Don’t Blink: Robert Frank (2015). Reviewed by Christian Leus

Don’t Blink: Robert Frank (Laura Israel, 2015)

Don’t Blink: Robert Frank (Laura Israel, 2015)

In Alice Tully Hall, I got my first introduction to Robert Frank – photographer and documentarian, most noted for 1958’s The Americans, a photo book documenting subjects all over the US. Utterly unfamiliar with Frank’s work, I came into Laura Israel’s documentary Don’t Blink: Robert Frank not knowing what I would find.

I was met with a strange, spiky, kaleidoscopic portrait of a strange, spiky, kaleidoscopic artist. Israel, Frank’s longtime friend and editor, intersperses one-on-one interviews with images of his films and photographs. With glimpses of Robert Frank’s decades-spanning work juxtaposed achronologically with modern interviews and Beat-era music, the film creates a wall of time, presenting its black-and-white images as equally and overwhelmingly immediate. And as the film collects more and more fragments of Frank’s oeuvre, this wall of time and space becomes increasingly collaged; the more the audience learns about Frank’s textural, scrappy, abrupt style, the more Israel’s style gains purpose as an homage, a way to represent an artist in the best way that artist knows to represent himself.

But this jumbled collage of words, sounds, and images struggles to find resonance with spectators who don’t have the prescience to recognize its purpose from the outset. With no preconception of Robert Frank’s work, the comradeship between the styles of the film and its subject were oftentimes lost on me, leaving me locked out, a bystander to a conversation I did not have the knowledge to understand, let alone participate in. The film’s narrative focus didn’t help orient me, either; Israel, prepared by over ten years of friendship with the man, paints Frank’s portrait with a fine detail brush, choosing to fill in shading and minutiae rather than the broad strokes of an outline.

Don’t Blink: Robert Frank (Laura Israel, 2015)

Don’t Blink: Robert Frank (Laura Israel, 2015)

By focusing on the intimate details of Robert Frank’s life, Israel almost by definition distances a potential audience that has no context in which to enjoy them. But it’s true that such a choice has two edges: what might be confusing, frustrating, or unengaging for me appears to the more informed viewer as innovatively personal glimpses into the personality of the man behind the artwork. Certainly, the film is more concerned with exploring Frank’s personal life and interiority than it is with framing the artistic work that sprang from it. The film’s central interviews, often curmudgeonly and playful, discuss everything from Frank’s early life in Switzerland to his relationship with his deceased children. Israel’s intense, quiet familiarity with the man she has worked alongside for over a decade imbues these discussions and their portrayal on-screen with compassionate honesty.

================

## [Task instructions]
(1) Using the review of Don't Blink: Robert Frank, explain in one or two sentences why the reviewer often missed the comradeship between the styles of the film and its subject.
(2) List the three adjectives that the review of Don't Blink: Robert Frank applies to Frank's style in the sentence beginning "And as the film collects".
(3) Answer these questions from the review of Don't Blink: Robert Frank.
(a) In which hall did the reviewer get a first introduction to Robert Frank?
(b) From what era does the music in the film come?
(c) In which country did Frank spend his early life?

## [Source data]
================

-2.300 -0.045 0.590", "H -0.910 2.674 2.941", "H -0.901 1.252 3.769", "H 1.216 2.068 -0.151", "H 0.965 2.916 1.274", "H 3.405 0.317 -0.709", "H 2.691 -1.712 -0.979", "H 1.900 -2.777 -0.115", "H 0.157 -1.261 0.033", "H 0.505 2.041 3.492", "H 0.055 -3.351 1.334", "H 0.713 -1.316 1.894"], "saddle 4": ["N -1.071 1.497 -2.274", "Si -0.347 -0.044 -2.213", "N -1.621 -1.133 -1.840", "N 0.593 -0.157 -3.644", "N 0.807 -0.357 -0.894", "Si 0.621 0.419 1.076", "N -1.041 -0.117 1.091", "N 0.482 1.155 2.802", "N 1.211 1.915 0.431", "O 1.740 -0.734 1.537", "O -0.903 -2.973 1.572", "O 1.326 -2.923 0.152", "O -1.172 3.053 2.961", "H -1.749 1.782 -1.572", "H -0.556 2.297 -2.634", "H -1.407 -2.093 -1.573", "H -2.476 -1.104 -2.393", "H 0.161 0.028 -4.548", "H 1.299 -0.886 -3.732", "H 1.743 -0.045 -1.169", "H -1.522 -0.328 0.216", "H -1.678 0.355 1.730", "H 0.205 0.442 3.480", "H 1.386 1.503 3.132", "H 1.201 2.122 -0.562", "H 1.104 2.770 0.971", "H 2.019 -3.591 0.056", "H -0.050 -3.091 1.055", "H -1.030 -1.996 1.526", "H 0.928 -1.380 -0.729", "H -0.328 2.081 2.872", "H -1.571 3.142 2.083", "H 1.692 -1.610 1.034"], "the products' complex": ["N -3.123 0.483 2.465", "Si -1.501 0.293 1.915", "N -0.537 1.458 2.766", "N -0.630 -1.181 2.139", "N -1.619 0.465 0.204", "Si 1.773 -0.517 -1.302", "N 0.870 -1.656 -2.302", "N 3.388 -0.472 -1.953", "N 1.999 -1.115 0.301", "O 0.935 0.850 -1.270", "O -0.738 1.439 -3.171", "O -1.683 -2.059 -1.152", "O 1.218 2.591 0.709", "H -3.309 0.508 3.466", "H -3.876 -0.002 1.980", "H 0.203 1.119 3.380", "H -1.004 2.253 3.200", "H -0.349 -1.449 3.081", "H -0.943 -2.004 1.626", "H -2.309 1.134 -0.138", "H 1.320 -2.561 -2.448", "H 0.601 -1.298 -3.221", "H 4.067 0.140 -1.500", "H 3.487 -0.384 -2.963", "H 1.197 -1.128 0.937", "H 2.572 -1.945 0.438", "H -0.737 0.598 -0.313", "H -0.069 1.213 -2.442", "H -0.383 2.233 -3.596", "H -0.778 -1.961 -1.557", "H -1.794 -1.213 -0.652", "H 1.135 1.925 -0.039", "H 0.618 2.246 1.410"]}, "run_times": ["search by a learned potential (OrbMol-v2) plus a model of solvation (33 atoms): 778 s on 32 vCPUs (AMD EPYC).", "convergence of saddles, with the descents to their ends, by B3LYP-D4 in C-PCM water, in PySCF, 11 runs (33 atoms): 439 to 1,660 s each on 16 vCPUs (AMD EPYC, Intel Xeon).", "relaxation of the lowest candidates by B3LYP-D4 in C-PCM water, in PySCF, 7 runs (33 atoms): 56 to 677 s each on 16 vCPUs (AMD EPYC, Intel Xeon).", "vibrations by B3LYP-D4 in C-PCM water, in PySCF, 9 runs (33 atoms): 750 to 1,339 s each on 32 vCPUs (AMD EPYC, Intel Xeon).", "def2-TZVPD single points in PySCF, in four functionals in SMD water, and in ωB97M-V also in C-PCM and a vacuum, 14 runs (33 atoms): 627 to 941 s each on 8 vCPUs (AMD EPYC, Intel Xeon).", "search by a learned potential (OrbMol-v2) plus a model of solvation, 4 runs (11 to 22 atoms): 99 to 298 s each on 16 vCPUs (AMD EPYC).", "relaxation of the lowest candidates by B3LYP-D4 in C-PCM water, in PySCF (22 atoms): 317 s on 8 vCPUs (AMD EPYC).", "vibrations by B3LYP-D4 in C-PCM water, in PySCF (22 atoms): 383 s on 16 vCPUs (AMD EPYC).", "relaxation of the lowest candidates by B3LYP-D4 in C-PCM water, in PySCF, 4 runs (3 to 13 atoms): 17 to 146 s each on 4 vCPUs (AMD EPYC).", "vibrations by B3LYP-D4 in C-PCM water, in PySCF, 4 runs (3 to 13 atoms): 7 to 191 s each on 4 vCPUs (AMD EPYC).", "search by a learned potential (OrbMol-v2) plus a model of solvation (3 atoms): 10 s on 4 vCPUs (AMD EPYC).", "def2-TZVPD single points in PySCF, in four functionals in SMD water, and in ωB97M-V also in C-PCM and a vacuum, 5 runs (3 to 22 atoms): 18 to 472 s each on 4 vCPUs (AMD EPYC)."]}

================

## [Expected results]
(1) The reviewer came to the film with no preconception of Robert Frank's work. This left the reviewer locked out, like a bystander to a conversation that takes knowledge the reviewer did not have.

(2)
- textural
- scrappy
- abrupt

(3)
(a) Alice Tully Hall
(b) The Beat era
(c) Switzerland